PROBLEM TO WORK ON: Look below for the line holding "According to DFT-PBE, ordered" and the line holding "According to DFT-PBE, an". Transcribe exactly those lines and all lines between them, nothing more.

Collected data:
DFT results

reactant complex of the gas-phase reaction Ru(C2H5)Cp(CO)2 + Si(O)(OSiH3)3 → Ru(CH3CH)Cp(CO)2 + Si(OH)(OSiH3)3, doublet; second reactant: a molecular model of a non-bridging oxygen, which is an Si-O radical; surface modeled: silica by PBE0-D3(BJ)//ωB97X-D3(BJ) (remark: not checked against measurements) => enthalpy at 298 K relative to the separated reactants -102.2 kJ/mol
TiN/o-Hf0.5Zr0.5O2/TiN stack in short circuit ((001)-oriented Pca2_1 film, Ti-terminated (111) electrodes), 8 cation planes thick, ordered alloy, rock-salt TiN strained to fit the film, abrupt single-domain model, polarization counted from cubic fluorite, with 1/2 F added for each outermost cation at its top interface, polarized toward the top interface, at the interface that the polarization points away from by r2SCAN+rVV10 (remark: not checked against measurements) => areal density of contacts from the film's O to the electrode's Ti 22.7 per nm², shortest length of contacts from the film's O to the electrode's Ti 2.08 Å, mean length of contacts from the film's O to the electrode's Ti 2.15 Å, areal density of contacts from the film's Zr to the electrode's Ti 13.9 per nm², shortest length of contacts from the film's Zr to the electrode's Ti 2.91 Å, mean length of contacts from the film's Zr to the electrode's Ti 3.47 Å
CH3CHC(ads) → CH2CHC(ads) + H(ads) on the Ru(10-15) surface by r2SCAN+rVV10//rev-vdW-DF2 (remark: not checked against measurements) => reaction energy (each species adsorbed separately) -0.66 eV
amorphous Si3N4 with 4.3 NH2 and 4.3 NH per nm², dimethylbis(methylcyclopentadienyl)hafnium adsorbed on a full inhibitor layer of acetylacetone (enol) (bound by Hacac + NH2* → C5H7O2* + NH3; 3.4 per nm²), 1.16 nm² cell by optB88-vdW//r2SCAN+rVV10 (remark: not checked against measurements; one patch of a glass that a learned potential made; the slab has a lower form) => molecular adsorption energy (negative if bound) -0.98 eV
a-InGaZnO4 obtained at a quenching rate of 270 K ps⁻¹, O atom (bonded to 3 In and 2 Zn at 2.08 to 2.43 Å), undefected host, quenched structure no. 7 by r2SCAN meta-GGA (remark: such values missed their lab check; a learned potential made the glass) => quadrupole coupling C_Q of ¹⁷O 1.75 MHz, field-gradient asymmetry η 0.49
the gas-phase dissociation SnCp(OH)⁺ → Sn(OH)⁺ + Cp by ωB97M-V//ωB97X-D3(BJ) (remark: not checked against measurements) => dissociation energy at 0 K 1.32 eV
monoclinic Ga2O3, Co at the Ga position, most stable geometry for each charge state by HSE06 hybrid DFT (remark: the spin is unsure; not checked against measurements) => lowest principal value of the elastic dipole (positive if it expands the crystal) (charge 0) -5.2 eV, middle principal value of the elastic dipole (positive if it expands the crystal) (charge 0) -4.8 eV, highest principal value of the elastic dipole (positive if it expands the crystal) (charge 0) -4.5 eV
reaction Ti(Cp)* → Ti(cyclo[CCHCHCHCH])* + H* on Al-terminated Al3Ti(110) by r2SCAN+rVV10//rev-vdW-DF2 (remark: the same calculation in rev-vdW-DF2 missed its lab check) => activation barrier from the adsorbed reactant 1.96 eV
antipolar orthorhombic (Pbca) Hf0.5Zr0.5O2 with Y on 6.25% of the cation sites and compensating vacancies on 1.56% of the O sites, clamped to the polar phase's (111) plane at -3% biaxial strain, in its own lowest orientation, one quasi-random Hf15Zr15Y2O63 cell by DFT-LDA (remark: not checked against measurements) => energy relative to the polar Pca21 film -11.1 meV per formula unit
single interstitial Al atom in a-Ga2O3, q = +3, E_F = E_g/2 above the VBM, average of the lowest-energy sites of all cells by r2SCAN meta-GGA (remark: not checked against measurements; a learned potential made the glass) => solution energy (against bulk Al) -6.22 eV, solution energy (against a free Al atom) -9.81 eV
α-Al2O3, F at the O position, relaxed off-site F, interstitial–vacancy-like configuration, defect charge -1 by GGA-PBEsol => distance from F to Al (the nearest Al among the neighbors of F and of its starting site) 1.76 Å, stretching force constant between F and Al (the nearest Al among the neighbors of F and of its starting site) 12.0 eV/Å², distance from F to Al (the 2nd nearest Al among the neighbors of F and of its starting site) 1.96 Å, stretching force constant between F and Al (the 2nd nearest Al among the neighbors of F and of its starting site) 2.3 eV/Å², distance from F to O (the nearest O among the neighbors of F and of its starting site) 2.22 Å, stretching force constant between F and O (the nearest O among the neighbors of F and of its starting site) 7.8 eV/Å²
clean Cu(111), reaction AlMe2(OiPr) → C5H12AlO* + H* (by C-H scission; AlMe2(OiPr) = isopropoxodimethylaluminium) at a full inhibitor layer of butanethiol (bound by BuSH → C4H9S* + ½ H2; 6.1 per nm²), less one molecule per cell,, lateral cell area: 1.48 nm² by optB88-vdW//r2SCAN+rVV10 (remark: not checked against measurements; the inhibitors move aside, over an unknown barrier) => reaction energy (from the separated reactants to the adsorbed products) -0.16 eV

--

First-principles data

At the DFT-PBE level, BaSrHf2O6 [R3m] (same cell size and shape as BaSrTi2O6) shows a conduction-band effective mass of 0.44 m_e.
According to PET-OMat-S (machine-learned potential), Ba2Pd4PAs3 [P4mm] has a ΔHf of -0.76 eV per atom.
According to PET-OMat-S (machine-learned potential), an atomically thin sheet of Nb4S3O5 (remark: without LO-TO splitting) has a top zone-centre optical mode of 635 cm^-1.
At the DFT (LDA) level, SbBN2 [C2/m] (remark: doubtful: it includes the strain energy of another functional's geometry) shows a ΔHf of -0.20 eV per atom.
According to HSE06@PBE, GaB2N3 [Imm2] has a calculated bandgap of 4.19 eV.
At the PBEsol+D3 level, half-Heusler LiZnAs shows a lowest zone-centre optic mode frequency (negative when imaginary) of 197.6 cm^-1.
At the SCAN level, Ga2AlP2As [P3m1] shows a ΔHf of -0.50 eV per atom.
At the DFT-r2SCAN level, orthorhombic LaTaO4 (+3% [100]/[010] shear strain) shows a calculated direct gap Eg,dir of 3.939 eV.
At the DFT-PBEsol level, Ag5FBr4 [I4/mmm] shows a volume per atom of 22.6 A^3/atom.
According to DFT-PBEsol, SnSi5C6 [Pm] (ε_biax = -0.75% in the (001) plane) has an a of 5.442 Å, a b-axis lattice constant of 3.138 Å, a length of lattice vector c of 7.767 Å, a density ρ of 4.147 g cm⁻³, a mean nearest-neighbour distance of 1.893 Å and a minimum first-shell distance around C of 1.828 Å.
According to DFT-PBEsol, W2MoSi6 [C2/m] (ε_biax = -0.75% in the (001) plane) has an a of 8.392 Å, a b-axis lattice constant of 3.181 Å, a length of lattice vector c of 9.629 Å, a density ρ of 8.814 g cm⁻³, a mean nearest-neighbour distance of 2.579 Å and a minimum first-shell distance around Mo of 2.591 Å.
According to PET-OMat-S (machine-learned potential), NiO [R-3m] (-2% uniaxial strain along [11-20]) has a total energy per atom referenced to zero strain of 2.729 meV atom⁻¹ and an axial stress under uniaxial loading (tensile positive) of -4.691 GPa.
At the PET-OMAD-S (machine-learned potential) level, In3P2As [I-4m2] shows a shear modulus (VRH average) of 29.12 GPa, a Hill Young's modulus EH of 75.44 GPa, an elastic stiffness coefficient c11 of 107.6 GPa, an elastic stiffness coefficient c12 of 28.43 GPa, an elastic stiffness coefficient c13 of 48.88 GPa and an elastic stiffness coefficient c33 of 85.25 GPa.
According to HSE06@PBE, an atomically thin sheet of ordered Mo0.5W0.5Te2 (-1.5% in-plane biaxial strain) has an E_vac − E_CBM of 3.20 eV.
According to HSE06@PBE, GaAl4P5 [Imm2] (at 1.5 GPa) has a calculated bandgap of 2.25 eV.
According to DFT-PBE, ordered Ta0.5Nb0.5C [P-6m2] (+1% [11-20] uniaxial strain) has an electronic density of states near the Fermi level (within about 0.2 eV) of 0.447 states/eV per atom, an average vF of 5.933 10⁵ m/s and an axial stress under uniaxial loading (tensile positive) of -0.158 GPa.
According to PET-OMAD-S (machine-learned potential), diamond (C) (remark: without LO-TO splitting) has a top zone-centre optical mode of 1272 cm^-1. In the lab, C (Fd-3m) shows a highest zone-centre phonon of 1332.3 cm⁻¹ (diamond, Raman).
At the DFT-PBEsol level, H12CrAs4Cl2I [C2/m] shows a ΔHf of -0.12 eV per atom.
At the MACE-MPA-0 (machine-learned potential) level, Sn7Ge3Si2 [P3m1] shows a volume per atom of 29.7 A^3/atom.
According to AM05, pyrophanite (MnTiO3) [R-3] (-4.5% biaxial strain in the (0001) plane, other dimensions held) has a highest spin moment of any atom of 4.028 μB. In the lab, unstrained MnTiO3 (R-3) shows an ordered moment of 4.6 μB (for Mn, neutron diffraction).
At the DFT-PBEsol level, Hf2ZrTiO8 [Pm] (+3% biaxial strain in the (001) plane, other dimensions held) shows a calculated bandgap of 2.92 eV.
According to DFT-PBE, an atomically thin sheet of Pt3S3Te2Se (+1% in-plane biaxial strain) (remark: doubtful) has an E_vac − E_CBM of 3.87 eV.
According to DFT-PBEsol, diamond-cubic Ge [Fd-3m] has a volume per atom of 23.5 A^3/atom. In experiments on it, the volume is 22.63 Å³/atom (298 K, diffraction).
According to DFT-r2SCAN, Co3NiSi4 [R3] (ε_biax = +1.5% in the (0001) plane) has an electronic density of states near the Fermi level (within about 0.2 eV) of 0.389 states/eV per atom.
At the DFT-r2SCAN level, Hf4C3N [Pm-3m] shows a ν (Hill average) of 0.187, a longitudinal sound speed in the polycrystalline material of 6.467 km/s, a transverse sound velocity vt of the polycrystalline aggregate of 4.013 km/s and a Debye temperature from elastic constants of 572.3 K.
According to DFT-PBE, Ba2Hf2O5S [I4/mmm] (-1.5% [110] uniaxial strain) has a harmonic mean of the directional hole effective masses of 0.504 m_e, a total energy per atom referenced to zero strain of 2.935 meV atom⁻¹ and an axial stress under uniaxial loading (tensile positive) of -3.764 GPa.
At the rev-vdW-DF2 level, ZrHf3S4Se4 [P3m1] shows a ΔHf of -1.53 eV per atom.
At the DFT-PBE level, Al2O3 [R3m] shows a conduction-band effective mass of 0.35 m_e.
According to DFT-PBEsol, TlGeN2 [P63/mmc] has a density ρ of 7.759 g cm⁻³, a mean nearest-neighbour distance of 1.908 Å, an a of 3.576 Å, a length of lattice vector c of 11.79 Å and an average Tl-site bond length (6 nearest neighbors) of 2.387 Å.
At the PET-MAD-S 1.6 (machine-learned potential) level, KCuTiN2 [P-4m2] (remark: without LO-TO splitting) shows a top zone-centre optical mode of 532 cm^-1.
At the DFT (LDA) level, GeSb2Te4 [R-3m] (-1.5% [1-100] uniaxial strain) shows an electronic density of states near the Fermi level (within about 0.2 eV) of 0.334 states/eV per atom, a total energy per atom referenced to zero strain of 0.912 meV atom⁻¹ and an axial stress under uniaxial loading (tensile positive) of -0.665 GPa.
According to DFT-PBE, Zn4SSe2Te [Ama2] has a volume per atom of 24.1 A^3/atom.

ANSWER TO THE PROBLEM:
According to DFT-PBE, ordered Ta0.5Nb0.5C [P-6m2] (+1% [11-20] uniaxial strain) has an electronic density of states near the Fermi level (within about 0.2 eV) of 0.447 states/eV per atom, an average vF of 5.933 10⁵ m/s and an axial stress under uniaxial loading (tensile positive) of -0.158 GPa.
According to PET-OMAD-S (machine-learned potential), diamond (C) (remark: without LO-TO splitting) has a top zone-centre optical mode of 1272 cm^-1. In the lab, C (Fd-3m) shows a highest zone-centre phonon of 1332.3 cm⁻¹ (diamond, Raman).
At the DFT-PBEsol level, H12CrAs4Cl2I [C2/m] shows a ΔHf of -0.12 eV per atom.
At the MACE-MPA-0 (machine-learned potential) level, Sn7Ge3Si2 [P3m1] shows a volume per atom of 29.7 A^3/atom.
According to AM05, pyrophanite (MnTiO3) [R-3] (-4.5% biaxial strain in the (0001) plane, other dimensions held) has a highest spin moment of any atom of 4.028 μB. In the lab, unstrained MnTiO3 (R-3) shows an ordered moment of 4.6 μB (for Mn, neutron diffraction).
At the DFT-PBEsol level, Hf2ZrTiO8 [Pm] (+3% biaxial strain in the (001) plane, other dimensions held) shows a calculated bandgap of 2.92 eV.
According to DFT-PBE, an atomically thin sheet of Pt3S3Te2Se (+1% in-plane biaxial strain) (remark: doubtful) has an E_vac − E_CBM of 3.87 eV.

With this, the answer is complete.